Conor Oberst At Central Park Summerstage, Tuesday, July 29th, 2014, Reviewed

Conor Oberst At Summerstage, July 2014
Conor Oberst At Summerstage, July 2014

As a long time and consistent advocate of the use of of cellphones at concert, a war certainly won by now, I may very well have been wrong. I made my way to the front of the stage for Conor Oberst’s set at Summerstage last night, only to be forced away by a woman’s loud piercing constant shouting over the band for the first three songs.

A mistake, I should have stayed.

Everywhere I went people were engrossed in long conversationson the top of their lungs.  I went right into the middle of the audience and still there were people talking all round me, I went to the back of Summerstage. Hell, I went to the side of the stage and spied Jenny Lewis doing what? Having a conversation. There was nowhere I could listen to the concert in peace.

It wasn’t Conor’s fault, Conor will never be the bright eyed one we loved at Town Hall in 2007 again  but he was pretty good despite a couple of lulls. No,  this was the audience  at work and my feeling is the Iphone has thrown the audience so far out of the experience, they are ignorant to the bad manners to those around them and the musicians themselves. They forget they are at a concert. I didn’t expect this, it drives me crazy when people speak to me at concerts which is why I usually go alone. At least if you’re sending pictures to Facebook you aren’t making noise, but apparently the concept of  simply listening has died.

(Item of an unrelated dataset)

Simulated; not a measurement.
{"formula": "Y5Ru2Ga", "space_group": "I4/mcm", "property": "orbital make-up of the electronic states", "method": {"name": "r²SCAN, with Löwdin's projections of the states", "program": "our DFT code", "known_error": "In our tests on 61 crystals, our DFT code and VASP agreed within 0.05 eV on a centre and 1 point on a share nine times in ten, but another choice of orbitals often changes a share by 10 to 60% of itself, and typically moves a centre by 0.1 eV, or by 0.3 for an early metal's d and 0.7 for a metal's p."}, "notes": ["Our DFT code projects the states on free atoms' orbitals, made orthogonal by Löwdin's method, and our own script averages over energy, so counts and shares are approximate.", "A shell's centre is the mean energy of the middle 80% of its filled states, over all its element's atoms, and its marks are the means around their 10% and 90% points. Its count includes its share of the bonds, so a formally empty shell has one too.", "Energies are from the Fermi level, and states are counted down to −12 eV, or −17 for Y 4d, Ga 4s and Ga 4p. A shell may have gaps between its marks, so its centre is a mean and needn't be a level. Weight in a distant band can pull a mark far out, and the centre too.", "Densities of states are of both spins, and are converged to about 5%, except beside narrow peaks and in dips. Those at the Fermi level are averaged over about 0.1 eV, so beside a steep edge they take in its tail.", "The rest of the states lies in shells that aren't named, such as most elements' outer s, or in no orbital, as between the atoms. Most metals' empty p shells aren't projected on, so their neighbours' counts and shares take in part of that weight.", "The d shell of Y is wide enough to take in part of the neighbours' states, so its weight in the filled states and at the Fermi level can be too high."], "caution": "The crystal's structure or ground state is in some doubt; see the notes after the results.", "values": {"filled_shells": {"Y 4d": {"electrons_per_atom": 1.9, "centre_eV": -1.85, "lower_mark_eV": -3.4, "upper_mark_eV": -0.4}, "Ru 4d": {"electrons_per_atom": 7.6, "centre_eV": -1.94, "lower_mark_eV": -2.9, "upper_mark_eV": -0.9}, "Ga 4s": {"electrons_per_atom": 1.3, "centre_eV": -6.22, "lower_mark_eV": -6.7, "upper_mark_eV": -3.9}, "Ga 4p": {"electrons_per_atom": 2.6, "centre_eV": -1.57, "lower_mark_eV": -3.2, "upper_mark_eV": -0.5}}, "states_at_the_fermi_level_per_eV_per_atom": 0.69, "mean_states_per_eV_per_atom_in_ranges_from_the_fermi_level": {"−1.5 to 0 eV": 0.93, "−0.3 to 0 eV": 0.62, "0 to 0.3 eV": 0.79, "0 to 1.5 eV": 1.02}, "shares_at_the_fermi_level_percent": {"Y 4d": 62, "Ru 4d": 14, "Ga 4p": 8, "the rest": 16}, "states_at_the_fermi_level_per_eV_per_atom_of_its_element": {"Y 4d": 0.69, "Ru 4d": 0.38, "Ga 4s": 0.019, "Ga 4p": 0.42}}, "structure": {"cell": {"a": 7.612, "c": 13.48}, "sites": [["Y", "4c", 0, 0, 0], ["Y", "16l", 0.1644, 0.6644, 0.1369], ["Ru", "8h", 0.3637, 0.8637, 0], ["Ga", "4a", 0, 0, 0.25]], "relaxed_in": "r²SCAN", "starting_structure": "a calculated one from the Alexandria database"}, "ground_state": {"method": "r²SCAN", "program": "our DFT code", "energy_above_hull_meV_per_atom": 29, "magnetic_order": "ferromagnetic", "kind_of_order_is_decided_in_this_method": false}, "notes_on_the_results": {"notes": ["Within 1.5 eV of the Fermi level the density of states, per eV and atom and averaged over about 0.1 eV, is highest (1.56) at +1.40 eV. Within 1.5 eV of the Fermi level it is lowest (0.35) at −0.40 eV.", "The remaining notes are on the crystal's structure and ground state.", "DFT often gives a metal weak moments that the real one lacks, so this one's may not be real."]}, "run_times": {"this_property": ["Our DFT code, r²SCAN single point with density of states (16 atoms, 6×6×6 k-mesh, 10×10×10 k-mesh for the density of states, spin-polarised): 99 s on 16 vCPUs (AMD EPYC)."]}}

Dawes bored me in the opening set; I have never been a fan of 21st century So Cal sounds and they did nothing to change my mind, plus they didn’t play their best song “Coming Back To A Man”  and I missed their second best song, which they opened the set with. All that Largo super tasteful drags me up, it is so antithetical to the waiting for a man, dirty raw spirit of rock and roll, that it is difficult for me to get over it. Let’s say, whether fair or not, this stuff has two strikes against it before they open their mouths, and they weren’t that thrilling any way. Good vibes schmug vibes.

Speaking of two strikes, I didn’t much care for Conor’s Upside Down Mountain, but I could be wrong, you know. The first three songs of the evening were sprung from the first three songs of the album and it was everything you couldn’t hoped for and changed my mind at least about those songs. Played with Bright eyes-y full throttle intensity, plus horns, plus back up singers, plus two girls on guitar, plus Conor emoting the holy fuck out of them, they supercharged the evening. I didn’t like the horns on “Hundreds Of Ways on the recorded version, but it worked here and the three song opening did something Conor didn’t quite do at Carnegie Hall a couple of years ago, it grew him up without changing him.

Also, he didn’t sit down for the entire set the way he did at Carnegie Hall, though he did wear a huge black hat which he didn’t take off till the measly two song encore thereby ruining it for the girls who wanted to stare lovingly at him.

The set itself wasn’t the most brilliant construction of all time, the lulls were deep and they were pervasive and while Conor could sure sing em, during a four song run right in the middle of the ball I felt like scouting out some buddies and having a conversation. Only an excellent “Danny Callahan” and “When The Brakeman Turns My Way”  saved the show from being a shrug, that and the best version of “I’ve Got A Reason” I have ever heard. This newly rearranged take on his masterpiece (my favorite song on 2009 in demo form) leaned just hard enough on the keyboards and the lyric, which are about as great as any song you’ll ever hear, packed so much punk via Ray Manzarek. The extended coda was magnificent. It was worth the price of admission alone.

And people spoke right through it.

I spoke right through “Lua”, the first song of the encore but myself, my friend Gary and his girlfriend rock nyc’s very own Mary Magpie were near the exit when we did talk. Gary and Mary were in a rush to grab the 1030 Metro North to Connecticut (which is something of an oxymoron, you can’t be in a hurry to leave nyc for Conn) still when I last saw Mary she was 13 years old and going to  “Wicked” at the Gershwin and here she was all grown up. It was a pleasure to visit with my favorite writer again.

As for Conor, from 2007 to now my expectations have lessened and lessened and what would have been considered a disaster in 2009 sounds pretty good in 2014.